Wednesday, July 22, 2009

linux: execution of the binary

In previous post I've touched internals of fork system call in Linux kernel.
Here I want to make the picture complete with describing execve system call.
execve is a system call that substitutes current process image with new one constructed from the executable binary. Usually execve supplements fork: with fork program creates new process and with execve it loads new image. This allows former continue to run in parallel with new program. In other case there was no opportunity to run different binaries at one time.
When userspace program calls one of the exec family defined by POSIX:

int execl(const char *path, const char *arg0, ... /*, (char *)0 */);
       int execv(const char *path, char *const argv[]);
       int execle(const char *path, const char *arg0, ... /*,
              (char *)0, char *const envp[]*/);
       int execve(const char *path, char *const argv[], char *const envp[]);
       int execlp(const char *file, const char *arg0, ... /*, (char *)0 */);
       int execvp(const char *file, char *const argv[]);
c library will finally execute execve system call:
int execve(const char *filename, char *const argv[], char *const envp[]);
execve system call will result into calling do_execve from fs/exec.c in the kernel mode.
At first do_execve checks if it's safe to execute this binary - checks process credentials. If it's safe to run the program do_execve opens the file and fills linux_binprm structure. This structure holds enough information needed to execute binary:
struct linux_binprm{
 ....
#ifdef CONFIG_MMU
 struct vm_area_struct *vma;
#else
# define MAX_ARG_PAGES 32
 struct page *page[MAX_ARG_PAGES];
#endif
 struct mm_struct *mm;
 unsigned long p;  /* current top of mem */
 ....
 struct file * file;
 struct cred *cred; /* new credentials */
 ....
 int argc, envc;
 char * filename; /* Name of binary as seen by procps */
 char * interp;  /* Name of the binary really executed. Most
       of the time same as filename, but could be
       different for binfmt_{misc,script} */
 ....
};
With int bprm_mm_init(struct linux_binprm *bprm) help new mm_struct is being initialized and, for example, for x86 arch new LTD(Local Descriptor Table) is being written. Architecture independent code allocates space for struct vm_area_struct and fills fields with appropriate values - area for the stack, etc. Worth to note that do_execve tries to migrate task to other processor on SMP system if balancing needed. do_execve is a good place to do load balancing task - the task has smallest memory and cache footprint.

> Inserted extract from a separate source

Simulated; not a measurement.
{"formula": "C5H13ClN2O2", "space_group": "P2_1", "property": "band gap under pressure", "method": {"name": "r²SCAN+rVV10, from cells of slightly less and more volume with the shape and atoms relaxed, at 0 K", "program": "dft", "known_error": "In our tests of r²SCAN on nine mostly stiff crystals without moments, the gap's dE/d ln V was on average 1.0 eV from the measured one and its dE/dP 7 meV per GPa, though a soft crystal's error per GPa can be many times that."}, "notes": ["Its molecules, chains or layers are only weakly bound to one another, so the modulus, and any slope per GPa, is rough.", "The remaining notes are on the crystal's structure and ground state.", "In a crystal of molecules, the gap in r²SCAN+rVV10 was typically 35 to 45% narrower than by G₀W₀ in our tests."], "caution": "Some of these results are doubtful; see the notes after them.", "structure": {"cell": {"a": 4.952, "b": 7.889, "c": 9.883, "beta": 96.97}, "sites": [["C", "2a", 0.0234, 0, 0.2423], ["C", "2a", 0.076, 0.2134, 0.5022], ["C", "2a", 0.1374, 0.8447, 0.1794], ["C", "2a", 0.1614, 0.274, 0.366], ["C", "2a", 0.2531, 0.1225, 0.287], ["H", "2a", 0.0082, 0.8394, 0.6933], ["H", "2a", 0.0083, 0.6089, 0.1083], ["H", "2a", 0.079, 0.4618, 0.6707], ["H", "2a", 0.13, 0.5608, 0.8311], ["H", "2a", 0.1647, 0.1834, 0.7667], ["H", "2a", 0.2275, 0.2616, 0.9271], ["H", "2a", 0.2244, 0.8749, 0.086], ["H", "2a", 0.2948, 0.7855, 0.2509], ["H", "2a", 0.3367, 0.5063, 0.4347], ["H", "2a", 0.341, 0.1702, 0.198], ["H", "2a", 0.4165, 0.0575, 0.3516], ["H", "2a", 0.4424, 0.8364, 0.5559], ["H", "2a", 0.4446, 0.4299, 0.2941], ["O", "2a", 0.1755, 0.6925, 0.4936], ["O", "2a", 0.2616, 0.1825, 0.5966], ["N", "2a", 0.0785, 0.2153, 0.8544], ["N", "2a", 0.3917, 0.3953, 0.3888], ["Cl", "2a", 0.403, 0.468, 0.0772]], "relaxed_in": "r²SCAN+rVV10", "starting_structure": "a measured one from the Crystallography Open Database"}, "values": {"gap_slope_with_pressure_meV_per_GPa": -23.8, "gap_slope_with_log_volume_eV": 0.56, "least_direct_gap_slope_with_log_volume_eV": 0.54, "hydrostatic_bulk_modulus_GPa": 23.4}, "ground_state": {"method": "r²SCAN+rVV10", "program": "dft", "energy_above_hull_meV_per_atom": 81, "band_gap_eV": 5.5, "magnetic_order": "none"}, "notes_on_the_results": {"notes": ["With 2% less and more volume (steps of 0.02 in ln V), and the shape and atoms relaxed, the pressure changes by +0.50 and −0.43 GPa, which is a bulk modulus of 23.4 GPa. Each 1% of volume changes a by 0.29%, b by 0.31% and c by 0.38%, and the angles too.", "The r²SCAN+rVV10 gap changes by −12 meV when squeezed and by +11 meV when stretched, so dE/d ln V is 0.56 eV and dE/dP is −23.8 meV per GPa.", "The least direct gap changes by −11 meV when squeezed and by +10 meV when stretched, so its dE/d ln V is 0.54 eV and its dE/dP is −23.0 meV per GPa.", "A slope of under 1 eV in the volume is within the method's error, so even its sign is unsure."]}, "run_times": {"this_property": ["r²SCAN+rVV10 relaxation in a fixed cell, 9 runs (46 atoms, 108 k-points): from 18 s (1 step) to 2.0 min (6 steps) on 16 vCPUs, summing to 6.3 min.", "r²SCAN+rVV10 single point with band energies, 3 runs (46 atoms, 30 k-points): from 13 s (bands at 59 k-points) to 26 s (bands at 48 k-points) on 16 vCPUs, summing to 62 s.", "Together these used 2.0 vCPU-hours."]}}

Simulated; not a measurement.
{"formula": "Y3CuAl5", "space_group": "P-62m", "property": "electric field gradients and quadrupole couplings", "method": {"name": "r²SCAN", "program": "dft", "known_error": "In our tests on 74 crystals, 83 quadrupole couplings of various elements lay typically 10% from the measured ones, and within 25% four times in five, though small ones can be far off."}, "notes": ["The gradients are for atoms at rest. Vzz is the tensor's principal value of largest size. A coupling is the size of eQVzz/h, for the isotope's tabulated quadrupole moment Q (Stone, IAEA, INDC(NDS)-0833, 2021). A site's number counts its element's sites in the structure's order."], "caution": "Some of these results are doubtful; see the notes after them.", "structure": {"cell": {"a": 6.989, "c": 4.315}, "sites": [["Y", "3f", 0.4086, 0, 0], ["Cu", "1a", 0, 0, 0], ["Al", "2d", "1/3", "2/3", 0.5], ["Al", "3g", 0.7662, 0, 0.5]], "relaxed_in": "r²SCAN", "starting_structure": "a calculated one from the Alexandria database"}, "values": {"sites": {"Y": {"Vzz_1e21_V_per_m2": -5.3, "asymmetry": 0.17}, "Cu": {"Vzz_1e21_V_per_m2": 0.1, "asymmetry": 0.0, "Vzz_axis": "along c", "isotope": "63Cu", "quadrupole_coupling_size_MHz": 0.524, "highest_NQR_line_MHz": 0.262}, "Al1": {"Vzz_1e21_V_per_m2": -2.55, "asymmetry": 0.0, "isotope": "27Al", "quadrupole_coupling_size_MHz": 9.03, "highest_NQR_line_MHz": 2.71}, "Al2": {"Vzz_1e21_V_per_m2": 0.81, "asymmetry": 0.1, "isotope": "27Al", "quadrupole_coupling_size_MHz": 2.86, "highest_NQR_line_MHz": 0.856}}}, "ground_state": {"method": "r²SCAN", "program": "dft", "energy_above_hull_meV_per_atom": 13, "magnetic_order": "none"}, "notes_on_the_results": {"notes": ["At Cu, a coarser mesh of k-points changes the gradient by 12%.", "By Löwdin's projections, Cu's d orbitals hold 9.68 electrons, and dxy + dx²−y² − (dxz + dyz)/2 − dz² is +0.03, with z along the axis of Vzz. These counts move charge from anions to cations, so they compare only between sites with like neighbours, and to about 0.03 electron. A positive imbalance makes Vzz more positive, but uneven p orbitals, which aren't counted, often outweigh it.", "At Y, Al1 and Al2, a coarser mesh of k-points may change the gradient by up to a quarter, or by 0.04 × 10²¹ V/m² where it is small."]}, "run_times": {"this_property": ["r²SCAN single point with electric field gradients (9 atoms, 2,736 k-points): 17 s on 16 vCPUs (AMD EPYC).", "r²SCAN single point with electric field gradients (9 atoms, 1,215 k-points): 28 s on 4 vCPUs (AMD EPYC).", "r²SCAN single point (9 atoms, 588 k-points): 21 s on 4 vCPUs (AMD EPYC).", "Together these used 7.8 vCPU-minutes."]}}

When linux_binprm is filled with various values gathered from the current task and executable file metadata, do_execve tries to find proper handler with int search_binary_handler(struct linux_binprm *bprm, struct pt_regs *regs) which will finish setup of the new image. It iterates over all registered binary format handler until the suitable is found. In the loop load_binary callback from linux binary format handler is used to probe the image. If this callback finds the image suitable for this format handler the outer loop will stop the iteration.

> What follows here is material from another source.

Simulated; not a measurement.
{"formula": "Mn2VGa", "space_group": "Fm-3m", "property": "relaxed structure and ground state", "method": {"name": "LDA", "program": "dft", "in_general": "The crystal is relaxed with density functional theory in a plane-wave PAW code, using LDA, the local density approximation, with spin. DFT starts from a learned potential's guess (PET-MAD or PET-OMat) where that lies near the starting structure, and from the starting structure too where the guess goes far. A few collinear magnetic orders are tried wherever a moment survives, and the relaxation keeps the starting symmetry unless such an order lowers it. All this is at 0 K, for perfectly ordered crystals, without zero-point energy, spin–orbit coupling, a Hubbard U or long-range dispersion forces.", "caveats": ["Its PAW files were made for PBE, and in tests two programs' LDA formation energies typically differed by 0.01 eV per atom, and by 0.02 in oxides."]}, "structure": {"cell": {"a": 5.669}, "sites": [["Mn", "8c", 0.25, 0.25, 0.25], ["V", "4a", 0, 0, 0], ["Ga", "4b", 0.5, 0.5, 0.5]], "relaxed_in": "LDA", "starting_structure": "a calculated one from the Materials Project", "before_relaxation": {"space_group": "Fm-3m", "cell": {"a": 6.058}, "sites": [["Mn", "8c", 0.25, 0.25, 0.25], ["V", "4a", 0, 0, 0], ["Ga", "4b", 0.5, 0.5, 0.5]]}}, "values": {"volume_Å3_per_atom": 11.39, "density_g_per_cm3": 8.4, "formation_energy_eV_per_atom": -0.205, "band_gap_eV": 0.0, "magnetic_order": "ferrimagnetic", "net_spin_moment_μB_per_formula_unit": 1.85, "largest_atomic_spin_moment_μB": 1.13}, "notes_on_the_results": {"notes": ["Relaxed Mn₂VGa: space group Fm-3m, 4 atoms in the primitive cell, 11.39 Å³ per atom, 8.40 g/cm³", "Neighbours: Mn has 4 V at 2.45 Å, 4 Ga at 2.45 Å and 6 Mn at 2.83 Å. V has 8 Mn at 2.45 Å and 6 Ga at 2.83 Å. Ga has 8 Mn at 2.45 Å and 6 V at 2.83 Å.", "DFT ends in this structure both from the starting structure and from a learned potential's guess.", "Formation energy: −0.205 eV per atom, from α-Mn (space group I-43m), bcc V (space group Im-3m) and α-Ga (space group Cmce).", "Magnetism: ferrimagnetic, with a net moment of 1.85 μB per formula unit (μ₀M = 0.474 T). The moments within atomic spheres, whose radii are about 0.4 of each atom's shortest bond and so grow with it, are Mn 1.13, V −0.45 μB.", "This is the lowest state found from 14 collinear starts. On the structure relaxed from parallel spins, rougher runs with fewer k-points give the states these energies in meV per Mn, by the share of pairs that are opposed: this order (all of Mn–V at 2.45 Å and none of Mn–Mn at 2.83 Å), 0; half of Mn–Mn at 2.83 Å (0.7 μB on Mn and 0.1 μB on V), +29; 2/3 of Mn–Mn at 2.83 Å (0.6 μB on Mn and no moment on V), +32. Some spins of a parallel start turned over by themselves, so there is no relaxed parallel state to compare with. The list leaves out the state without moments, which lies at +44.", "Band gap (LDA): none, so it is a metal. The density of states at the Fermi level, averaged over about 0.1 eV, is 0.80 per eV per atom. Its spin polarisation is 81%, in favour of the minority spin."]}, "run_times": {"this_calculation": ["LDA single point, 9 runs (spin-polarised): from 3 s (4 atoms, 6×6×6 k-mesh) to 2.1 min (8 atoms, 432 k-points, light settings) on 4 vCPUs, summing to 3.2 min.", "LDA single point (8 atoms, 432 k-points, spin-polarised, light settings): 20 s on 16 vCPUs (AMD EPYC).", "LDA relaxation, 4 runs (4 atoms, spin-polarised): from 8 s (7×7×7 k-mesh, 5 steps) to 14 s (17×17×17 k-mesh, 4 steps) on 4 vCPUs (Intel Xeon), summing to 40 s.", "LDA single point, 11 runs (light settings): from 4 s (4 atoms, 9×9×9 k-mesh) to 15 s (8 atoms, 432 k-points, spin-polarised) on 4 vCPUs, summing to 91 s.", "LDA single point with band energies (4 atoms, 17×17×17 k-mesh, bands at 145 k-points, spin-polarised): 15 s on 4 vCPUs (AMD EPYC).", "Together these used 28 vCPU-minutes."]}}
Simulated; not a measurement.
{"formula": "RbGeP", "space_group": "Cm", "property": "spin–orbit splittings at the band edges", "method": {"name": "r²SCAN with spin–orbit coupling", "program": "dft", "known_error": "In our tests on 11 semiconductors with no atom heavier than tellurium, r²SCAN's split-off energies were typically 5% under the measured ones (in Carrier and Wei, arXiv:cond-mat/0403409), while its gaps are usually too narrow, and its spin splittings have had only one test against measurement (Sakano et al., arXiv:1205.3005)."}, "notes": ["The bands, and so the gap, were made self-consistent with spin–orbit coupling, with no atom moved.", "Coordinates of k are in the reciprocal axes of the conventional cell.", "The remaining notes are on the crystal's structure and ground state.", "The gap in r²SCAN+rVV10 is typically 20 to 30% too narrow, by our tests."], "values": {"r²SCAN_gap_without_the_coupling_eV": 2.3, "r²SCAN_gap_with_the_coupling_eV": 2.3, "valence_top_at": "near k = (0.31, 0.01, 0.24)", "conduction_bottom_at": "zone-boundary point k = (0.5, 0.5, 0)", "valence_spin_splitting_meV": 3, "conduction_spin_splitting_meV": 0, "conduction_spin_splitting_coefficient_α_eV_Å": "under 0.05"}, "structure": {"cell": {"a": 11.743, "b": 6.821, "c": 7.084, "beta": 127.39}, "sites": [["Rb", "2a", 0, 0, 0], ["Rb", "2a", 0.4817, 0, 0.4253], ["Ge", "2a", 0.5291, 0, -0.0353], ["Ge", "2a", 0.784, 0, 0.3562], ["P", "4b", 0.2235, 0.3382, 0.0059]], "relaxed_in": "r²SCAN+rVV10", "starting_structure": "a calculated one from the Alexandria database"}, "ground_state": {"method": "r²SCAN+rVV10", "program": "dft", "energy_above_hull_meV_per_atom": 112, "magnetic_order": "none"}, "notes_on_the_results": {"notes": ["Without the coupling, neither edge is a threefold level that lies clear of the other bands, so no split-off energy is given.", "Spins at the valence edge: the band's two branches lie 3.3 meV apart. The edge is a valley away from the k-points at which time reversal makes them meet, so it has no linear coefficient.", "Spins at the conduction edge: the band's two branches lie within 1 meV of each other. Near the zone-boundary point k = (0.5, 0.5, 0) they have no splitting that is linear in k, or one with a coefficient under 0.05 eV Å. The fit gives about 0.049, which is too small to be resolved here."]}, "run_times": {"this_property": ["r²SCAN single point, 2 runs (6 atoms): 7 s (48 k-points) and 14 s (192 k-points) on 4 vCPUs (Intel Xeon).", "r²SCAN single point with band energies, 3 runs (6 atoms, 48 k-points): from 10 s (bands at 15 k-points) to 24 s (bands at 30 k-points) on 4 vCPUs (Intel Xeon), summing to 50 s.", "r²SCAN+SOC single point with band energies (6 atoms, 48 k-points, with a search for the band edges over many further k-points): 31 s on 16 vCPUs (Intel Xeon).", "Together these used 13 vCPU-minutes."]}}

load_binary is responsible not only for probing the image but also for loading it and setting up environment. It gets all needed information through the function arguments to do that.

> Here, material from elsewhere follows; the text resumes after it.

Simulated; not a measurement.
{"formula": "AgCd2GaS4", "space_group": "Pmn2_1", "property": "relaxed structure and ground state", "method": {"name": "vdW-DF2", "program": "VASP 6.6.1", "in_general": "The crystal is relaxed with density functional theory in VASP, a plane-wave PAW code, using vdW-DF2, a nonlocal van der Waals functional, with spin. DFT starts from a learned potential's guess (PET-MAD or PET-OMat) where that lies near the starting structure, and from the starting structure too where the guess goes far. A few collinear magnetic orders are tried wherever a moment survives, and the relaxation keeps the starting symmetry unless such an order lowers it. All this is at 0 K, for perfectly ordered crystals, without zero-point energy, spin–orbit coupling or a Hubbard U. VASP gives the energies, forces and stresses, and our own optimiser moves the atoms and the cell, with the stress corrected for the finite cutoff."}, "values": {"volume_Å3_per_atom": 26.06, "density_g_per_cm3": 4.23, "formation_energy_eV_per_atom": -0.639, "band_gap_eV": 0.66, "least_direct_gap_eV": 0.66, "magnetic_order": "none"}, "structure": {"cell": {"a": 8.468, "b": 7.161, "c": 6.876}, "sites": [["Ag", "2a", 0, 0.1597, 0], ["Cd", "4b", 0.2476, 0.3248, 0.4977], ["Ga", "2a", 0, 0.8217, 0.5012], ["S", "2a", 0, 0.134, 0.6127], ["S", "2a", 0, 0.8176, 0.1578], ["S", "4b", 0.2312, 0.6745, 0.6156]], "relaxed_in": "vdW-DF2", "starting_structure": "a measured one from the Crystallography Open Database", "before_relaxation": {"space_group": "Pmn2_1", "cell": {"a": 8.139, "b": 6.939, "c": 6.601}, "sites": [["Ag", "2a", 0, 0.161, 0], ["Cd", "4b", 0.2477, 0.3264, 0.4972], ["Ga", "2a", 0, 0.8257, 0.5002], ["S", "2a", 0, 0.1394, 0.6132], ["S", "2a", 0, 0.8222, 0.1461], ["S", "4b", 0.2357, 0.6725, 0.6132]]}}, "measured": ["Measured at an unlisted temperature: a = 8.139 Å, b = 6.939 Å and c = 6.601 Å (Pervukhina et al., Acta Crystallographica E, 2005; COD 2205826). The relaxed volume is 11.8% larger. In the measured cell, the relaxed fractional coordinates put every atom within 0.07 Å of its measured place."], "notes_on_the_results": {"notes": ["Relaxed AgCd₂GaS₄: space group Pmn2_1, 16 atoms in the primitive cell, 26.06 Å³ per atom, 4.23 g/cm³", "Neighbours: Ag has 4 S (1 at 2.67, 1 at 2.68 and 2 at 2.69 Å) [AgS₄ tetrahedron, angles 107 to 116°]. Cd has 4 S at 2.61 to 2.64 Å [CdS₄ tetrahedron]. Ga has 4 S at 2.36 Å [GaS₄ tetrahedron]. S1 has 1 Ga at 2.36 Å, 2 Cd at 2.62 Å and 1 Ag at 2.67 Å. S2 has 1 Ga at 2.36 Å, 2 Cd at 2.61 Å and 1 Ag at 2.68 Å. S3 has 1 Ga at 2.36 Å, 2 Cd at 2.63 and 2.64 Å and 1 Ag at 2.69 Å.", "Formation energy: −0.639 eV per atom, from fcc Ag (space group Fm-3m), hcp Cd (space group P6_3/mmc), α-Ga (space group Cmce) and orthorhombic S₈ (space group Fddd).", "Magnetism: no moments survive from a start with parallel spins.", "Band gap (vdW-DF2): 0.66 eV, direct, at Γ."]}, "run_times": {"this_calculation": ["VASP, vdW-DF2 single point, 3 runs (16 atoms): from 90 s (3×3×3 k-mesh, spin-polarised, light settings) to 2.6 min (54 k-points) on 32 vCPUs, summing to 6.0 min.", "The learned potential PET-OMat, finite-difference Hessian to precondition DFT's relaxation (16 atoms): 10 s on 4 vCPUs (AMD EPYC).", "VASP, vdW-DF2 relaxation (16 atoms, 36 k-points, 3 steps): 3.7 min on 32 vCPUs (AMD EPYC).", "VASP, vdW-DF2 single point with band energies (16 atoms, 54 k-points, bands at 67 k-points): 4.1 min on 32 vCPUs (AMD EPYC).", "Together these used 7.3 vCPU-hours."]}}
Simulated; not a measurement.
{"formula": "TaNbAl6", "space_group": "P4/mmm", "property": "Bader charges", "method": {"name": "r²SCAN, with Bader's analysis of the density", "program": "our DFT code", "known_error": "In our tests on over 100 crystals, our DFT code's and VASP's mean charges of an element differed by 0.01 e in the median, and by about 0.3 e at most, in perchlorates, where our DFT code's match a calculation with all the electrons."}, "notes": ["Sites are numbered by element in the order of the structure's list, and are given only where an element's atoms differ by 0.05 e or more.", "A Bader charge is not an oxidation state: in a salt it's usually smaller, and in an alloy it also counts how the atoms share the space.", "Our own script averages the atoms' charges, and gives any maximum of the density on a bond between two like atoms of a non-metal or metalloid to those atoms.", "Electrons between the atoms, as in an electride, count as an atom's unless the density has a maximum there.", "The values leave out spin–orbit coupling."], "values": {"mean_charges_e": {"Ta": -1.22, "Nb": -0.61, "Al": 0.31}, "charges_of_unlike_sites_e": {"Al1": 0.3, "Al2": 0.44, "Al3": 0.27}, "mean_basin_volumes_Å3": {"Ta": 24.0, "Nb": 20.9, "Al": 13.4}}, "structure": {"cell": {"a": 3.835, "c": 8.542}, "sites": [["Ta", "1a", 0, 0, 0], ["Nb", "1d", 0.5, 0.5, 0.5], ["Al", "1b", 0, 0, 0.5], ["Al", "1c", 0.5, 0.5, 0], ["Al", "4i", 0, 0.5, 0.2491]], "relaxed_in": "r²SCAN", "starting_structure": "a calculated one from the Materials Project"}, "ground_state": {"method": "r²SCAN", "program": "our DFT code", "energy_above_hull_meV_per_atom": 0, "magnetic_order": "none"}, "run_times": {"this_property": ["Our DFT code, r²SCAN single point with Bader charges (8 atoms, 648 k-points): 43 s on 4 vCPUs (AMD EPYC)."]}}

load_binary in binary format handler is responsible for loading(mapping) image into memory and all stuff needed for the normal program execution(relocation, etc.), setting up stack, bss and environment: put argv and envp arrays onto userspace stack. Finally it calls start_thread which sets up process' registers with new values of stack pointer, program execution point, arguments for main function of the executable etc. Here how it looks for arm architecture:
#define start_thread(regs,pc,sp)                                \
 ({                                                             \
  unsigned long *stack = (unsigned long *)sp;                   \
  set_fs(USER_DS);                                              \
  memset(regs->uregs, 0, sizeof(regs->uregs));                  \
  if (current->personality & ADDR_LIMIT_32BIT)                  \
   regs->ARM_cpsr = USR_MODE;                                   \
   regs->ARM_cpsr = USR26_MODE;                                 \
  if (elf_hwcap & HWCAP_THUMB && pc & 1)                        \
   regs->ARM_cpsr |= PSR_T_BIT;                                 \
  regs->ARM_cpsr |= PSR_ENDSTATE;                               \
  regs->ARM_pc = pc & ~1;  /* pc */                             \
  regs->ARM_sp = sp;       /* sp */                             \
  regs->ARM_r2 = stack[2]; /* r2 (envp) */                      \
  regs->ARM_r1 = stack[1]; /* r1 (argv) */                      \
  regs->ARM_r0 = stack[0]; /* r0 (argc) */                      \
  nommu_start_thread(regs);                                     \
 })
In ARM architecture in assembly first four function parameters are being passed in registers r0-r3: argc, argv, envp pointers are written into r0, r1, r2 correspondingly.
Now current process is ready to run new program. Once the context switch is done for the process, usually by returning into the userland, new values of registers come into play and the code of new image is executing.